WPIX settles libel claim over dog meat expose

From ANIMAL PEOPLE, January/February 2003:

NEW YORK, N.Y.–The Tribune Co., owner of both WPIX-TV
Channel 11 in New York city and the Long Island Newsday newspaper,
announced in Newsday on January 11 that it had “reached a settlement
over a series of controversial stories that examined if dog meat was
popular in New York,” aired by Channel 11 reporter Polly Kreisman on
November 19-20, 2001.
“The agreement said that WPIX-TV aired the stories in 2001
along with footage of Ju Ho Kim and his wife Roslyn Kim, selling
what a WPIX-TV spokesman said was a mix of canine and coyote meat to
a Humane Society of the U.S. investigator,” Newsday continued. “The
Kims said in a civil lawsuit that the stories by reporter Polly
Kreisman hurt their business and harmed the Korean American
community. ”


Channel 11 said through a spokesperson that it “stands behind
its story,” but also said that it and Kreisman “have assured the
Kims that it was not their intention to accuse them of selling
domesticated dogs for food.

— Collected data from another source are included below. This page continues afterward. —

DFT results

wurtzite Al0.67Sc0.33N with Y on 8.33% of the cation sites ((0001) film at 0% biaxial strain, one quasi-random Al28Sc16Y4N48 cell, lowest unconstrained path found for polarization reversal in 48 formula units) was studied in r²SCAN+rVV10 (remark: not checked against measurements), where its switching barrier equals 67.6 meV per formula unit.

Within r2SCAN, polar o-Hf₀.₅Zr₀.₅O₂ with 6.25% of the cations replaced by Ti ((001) film at +1% biaxial strain, one quasi-random Hf15Zr15Ti2O64 cell, uniform polarization reversal with the polar and spacer layers swapping roles) (remark: not checked against measurements) is found to have a switching barrier of 21.0 meV per formula unit, an energy of the reversed state relative to the start, with the dopants left in place of -0.1 meV per formula unit and a spontaneous polarization (half the charge switched along c) of 44.6 μC/cm².

Within HSE06 on r²SCAN+rVV10 geometries, polar orthorhombic (Pca21) ZrO₂ with Lu on 6.25% of the cation sites and compensating vacancies on 1.56% of the O sites (stress-free, one quasi-random Zr30Lu2O63 cell, lowest unconstrained path found for polarization reversal in 32 formula units) (remark: not checked against measurements) is found to have a switching barrier of 27.5 meV per formula unit.

polar o-Hf₀.₅Zr₀.₅O₂ with 6.25% of the cations replaced by Si ((111) film at -1% biaxial strain, one quasi-random Hf15Zr15Si2O64 cell, uniform polarization reversal through the tetragonal structure) was studied in HSE06 on r²SCAN+rVV10 geometries (remark: not checked against measurements; the path passes a structure below both polar states; the tetragonal structure is distorted), where its switching barrier equals 15.1 meV per formula unit.

Within PBEsol, polar orthorhombic (Pca21) HfO₂ with Fe on 12.5% of the cation sites and compensating vacancies on 3.12% of the O sites (stress-free, one quasi-random Hf28Fe4O62 cell, uniform polarization reversal with oxygen crossing the cation planes, through Pbcm) (remark: not checked against measurements; includes an atom's hop to another site) is found to have a switching barrier of 134.3 meV per formula unit, an energy of the reversed state relative to the start, with the dopants left in place of 17.9 meV per formula unit and a spontaneous polarization (half the charge switched along c) of 72.3 μC/cm².

Within HSE06 on r²SCAN+rVV10 geometries, wurtzite-type Al₀.₇₅Sc₀.₂₅N with gallium substituted on 16.7% of the cation sites ((0001) film at +2% biaxial strain, one quasi-random Al28Sc12Ga8N48 cell, lowest unconstrained path found for polarization reversal in 48 formula units) (remark: not checked against measurements) is found to have a switching barrier of 61.7 meV per formula unit.

wurtzite-type ZnO with magnesium substituted on 66.7% of the cation sites ((0001) film at -3% biaxial strain, one quasi-random Mg32Zn16O48 cell, uniform polarization reversal through the layered hexagonal structure) was studied in LDA (remark: not checked against measurements), where its switching barrier equals 207.3 meV per formula unit and its energy of the reversed state relative to the start, with the dopants left in place equals -0.3 meV per formula unit.

wurtzite AlN with B on 8.33% of the cation sites ((0001) film at -3% biaxial strain, one quasi-random Al44B4N48 cell, uniform polarization reversal through the layered hexagonal structure) was studied in r2SCAN (remark: not checked against measurements), where its switching barrier equals 579.4 meV per formula unit and its energy of the reversed state relative to the start, with the dopants left in place equals 0.0 meV per formula unit.

Within HSE06 on r²SCAN+rVV10 geometries, wurtzite-type GaN with ytterbium substituted on 4.17% of the cation sites (stress-free, one quasi-random Ga46Yb2N48 cell, uniform polarization reversal through the layered hexagonal structure) (remark: not checked against measurements) is found to have a switching barrier of 455.7 meV per formula unit.

Within PBEsol, polar orthorhombic (Pca21) ZrO2 with uncompensated vacancies on 1.56% of the O sites (stress-free, Zr32O63 cell, uniform polarization reversal with oxygen crossing the cation planes, through Pbcm) (remark: not checked against measurements) is found to have a switching barrier of 124.1 meV per formula unit, an energy of the reversed state relative to the start, with the dopants left in place of 0.1 meV per formula unit and a spontaneous polarization (half the charge switched along c) of 65.3 μC/cm².

polar orthorhombic (Pca21) HfO₂ ((011) film at -2% biaxial strain, uniform polarization reversal with the polar and spacer layers swapping roles) was studied in r2SCAN (remark: not checked against measurements), where its switching barrier equals 75.0 meV per formula unit and its spontaneous polarization (half the charge switched along c) equals 56.6 μC/cm².

Within HSE06 on r²SCAN+rVV10 geometries, polar orthorhombic (Pca21) ZrO2 with Ca on 3.12% of the cation sites and compensating vacancies on 1.56% of the O sites ((111) film at +2% biaxial strain, one quasi-random Zr31CaO63 cell, uniform polarization reversal with oxygen crossing the cation planes, through Pbcm) (remark: not checked against measurements) is found to have a switching barrier of 168.1 meV per formula unit.

Within r²SCAN+rVV10, wurtzite GaN with Mg on 6.25% of the cation sites and compensating vacancies on 2.08% of the N sites (stress-free, one quasi-random Ga45Mg3N47 cell, uniform polarization reversal through the layered hexagonal structure) (remark: not checked against measurements) is found to have a switching barrier of 419.5 meV per formula unit and an energy of the reversed state relative to the start, with the dopants left in place of -1.2 meV per formula unit.

Within PBEsol, wurtzite AlN with Sc on 16.7% of the cation sites ((0001) film at 0% biaxial strain, one quasi-random Al40Sc8N48 cell, uniform polarization reversal through the layered hexagonal structure) (remark: not checked against measurements) is found to have a switching barrier of 288.5 meV per formula unit and an energy of the reversed state relative to the start, with the dopants left in place of 0.9 meV per formula unit.

polar orthorhombic (Pca21) ZrO2 with La on 3.12% of the cation sites and Ta on 3.12% of the cation sites (stress-free, one quasi-random Zr30LaTaO64 cell, uniform polarization reversal through the tetragonal structure) was studied in PBEsol (remark: not checked against measurements), where its switching barrier equals 36.4 meV per formula unit, its energy of the reversed state relative to the start, with the dopants left in place equals -3.7 meV per formula unit and its spontaneous polarization (half the charge switched along c) equals 53.2 μC/cm².

Within r²SCAN+rVV10, wurtzite-type Al₀.₇₅Sc₀.₂₅N with gallium substituted on 8.33% of the cation sites ((0001) film at -1% biaxial strain, one quasi-random Al32Sc12Ga4N48 cell, lowest unconstrained path found for polarization reversal in 48 formula units) (remark: not checked against measurements) is found to have a switching barrier of 86.9 meV per formula unit.

Within PBEsol, polar orthorhombic (Pca21) ZrO2 with Ta on 12.5% of the cation sites and compensating vacancies on 3.12% of the cation sites (stress-free, one quasi-random Zr27Ta4O64 cell, uniform polarization reversal with the polar and spacer layers swapping roles) (remark: not checked against measurements) is found to have a switching barrier of 43.3 meV per formula unit, an energy of the reversed state relative to the start, with the dopants left in place of 3.5 meV per formula unit and a spontaneous polarization (half the charge switched along c) of 54.2 μC/cm².

Within PBEsol, polar orthorhombic (Pca21) Hf₀.₅Zr₀.₅O₂ ((111) film at -2% biaxial strain, one quasi-random Hf16Zr16O64 cell, uniform polarization reversal with the polar and spacer layers swapping roles) (remark: not checked against measurements) is found to have a switching barrier of 46.1 meV per formula unit and a spontaneous polarization (half the charge switched along c) of 58.2 μC/cm².

Within HSE06 on r²SCAN+rVV10 geometries, polar orthorhombic (Pca21) ZrO₂ with Mn on 9.38% of the cation sites and compensating vacancies on 4.69% of the O sites (stress-free, one quasi-random Zr29Mn3O61 cell, uniform polarization reversal through the tetragonal structure) (remark: not checked against measurements; a more distorted form of the stress-free polar phase is lower; probably an upper bound; an electronic state is unsure; the tetragonal structure is no minimum here, so the path may pass by others) is found to have a switching barrier of 15.0 meV per formula unit.

polar orthorhombic (Pca21) HfO2 with Gd on 3.12% of the cation sites, Sc on 3.12% of the cation sites and compensating vacancies on 1.56% of the O sites (stress-free, one quasi-random Hf30GdScO63 cell, uniform polarization reversal with oxygen crossing the cation planes, through Pbcm) was studied in PBEsol (remark: not checked against measurements), where its switching barrier equals 164.3 meV per formula unit, its energy of the reversed state relative to the start, with the dopants left in place equals 3.3 meV per formula unit and its spontaneous polarization (half the charge switched along c) equals 67.0 μC/cm².

Sc-doped polar orthorhombic (Pca2_1) Hf₀.₅Zr₀.₅O₂ with Sc on 6.25% of cation sites, compensating vacancies on 1.56% and uncompensated vacancies on 3.12% of the O sites (stress-free, one quasi-random Hf15Zr15Sc2O61 cell, uniform polarization reversal through the tetragonal structure) was studied in HSE06 on r²SCAN+rVV10 geometries (remark: not checked against measurements), where its switching barrier equals 44.0 meV per formula unit.

polar orthorhombic (Pca21) HfO2 with La on 3.12% of the cation sites, Sc on 3.12% of the cation sites and compensating vacancies on 1.56% of the O sites (stress-free, one quasi-random Hf30LaScO63 cell, uniform polarization reversal through the tetragonal structure) was studied in r²SCAN+rVV10 (remark: not checked against measurements; the tetragonal structure is distorted), where its switching barrier equals 67.5 meV per formula unit, its energy of the reversed state relative to the start, with the dopants left in place equals 28.6 meV per formula unit and its spontaneous polarization (half the charge switched along c) equals 49.4 μC/cm².

hexagonal wurtzite AlN containing indium on 25% of cation sites, arranged as whole columns along [0001] (stress-free, Al36In12N48 cell, lowest unconstrained path found for polarization reversal in 48 formula units) was studied in r²SCAN+rVV10 (remark: not checked against measurements), where its switching barrier equals 96.9 meV per formula unit.

Within r²SCAN+rVV10, polar orthorhombic (Pca21) HfO₂ with Yb on 12.5% of the cation sites and compensating vacancies on 3.12% of the O sites (stress-free, one quasi-random Hf28Yb4O62 cell, lowest unconstrained path found for polarization reversal in 32 formula units) (remark: not checked against measurements) is found to have a switching barrier of 34.0 meV per formula unit.

the polar Pca2₁ phase of HfO₂ with 6.25 cat.% La and 6.25 cat.% Ta (stress-free, one quasi-random Hf28La2Ta2O64 cell, lowest unconstrained path found for polarization reversal in 32 formula units) was studied in r²SCAN+rVV10 (remark: not checked against measurements; the saddle is unconfirmed), where its switching barrier equals 36.7 meV per formula unit.

wurtzite AlN with Mg on 8.33% of the cation sites and O on 8.33% of the anion sites (stress-free, one quasi-random Al44Mg4N44O4 cell, uniform polarization reversal through the layered hexagonal structure) was studied in PBEsol (remark: not checked against measurements), where its switching barrier equals 157.7 meV per formula unit and its energy of the reversed state relative to the start, with the dopants left in place equals 0.7 meV per formula unit.

Within HSE06 on r²SCAN+rVV10 geometries, wurtzite AlN alloyed with Sc at 41.7% of cation sites, with Sc filling contiguous (0001) planes in turn (stress-free, Al28Sc20N48 cell, uniform polarization reversal through the layered hexagonal structure) (remark: not checked against measurements) is found to have a switching barrier of 52.8 meV per formula unit.

w-GaN with 6.25% O on the anion sublattice and 2.08% compensating vacancies on the cation sublattice (stress-free, Ga47N45O3 cell, uniform polarization reversal through the layered hexagonal structure) was studied in r2SCAN (remark: not checked against measurements), where its switching barrier equals 456.7 meV per formula unit and its energy of the reversed state relative to the start, with the dopants left in place equals 0.0 meV per formula unit.

Within PBEsol, polar orthorhombic (Pca21) Hf0.5Zr0.5O2 with V on 12.5% of the cation sites and compensating vacancies on 3.12% of the cation sites (stress-free, one quasi-random Zr14Hf13V4O64 cell, uniform polarization reversal with oxygen crossing the cation planes, through Pbcm) (remark: not checked against measurements) is found to have a switching barrier of 127.1 meV per formula unit, an energy of the reversed state relative to the start, with the dopants left in place of -0.8 meV per formula unit and a spontaneous polarization (half the charge switched along c) of 83.9 μC/cm².

wurtzite GaN with La on 8.33% of the cation sites ((0001) film at +2% biaxial strain, one quasi-random Ga44La4N48 cell, uniform polarization reversal through the layered hexagonal structure) was studied in LDA (remark: not checked against measurements), where its switching barrier equals 426.2 meV per formula unit, its energy of the reversed state relative to the start, with the dopants left in place equals 1.3 meV per formula unit and its spontaneous polarization (half the charge switched along c) equals 120.5 μC/cm².

Within PBEsol, polar orthorhombic (Pca21) ZrO₂ with Al on 6.25% of the cation sites and compensating vacancies on 1.56% of the O sites ((001) film at -3% biaxial strain, one quasi-random Zr30Al2O63 cell, lowest unconstrained path found for polarization reversal in 32 formula units) (remark: not checked against measurements) is found to have a switching barrier of 28.8 meV per formula unit.

Within LDA, AlN (wurtzite), La content 16.7% of all cation sites, La in alternate (0001) layers only (stress-free, Al40La8N48 cell, lowest unconstrained path found for polarization reversal in 48 formula units) (remark: not checked against measurements) is found to have a switching barrier of 57.5 meV per formula unit.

In fact, neither Kreisman nor the
station is aware of evidence supporting a contention that the Kims
have sold domestic dog for food.”
ANIMAL PEOPLE and New York Post reporter Don Kaplan found in
separate follow-up investigations that the only sale of recognizable
canine meat that Kreisman showed taking place was solicited by people
involved in producing her reports-and the source was a coyote, shot
by a local hunter.
ANIMAL PEOPLE asked Kreis-man repeatedly, soon after her
reports were broadcast, if she could better support her claims, but
received from her only several curt retorts.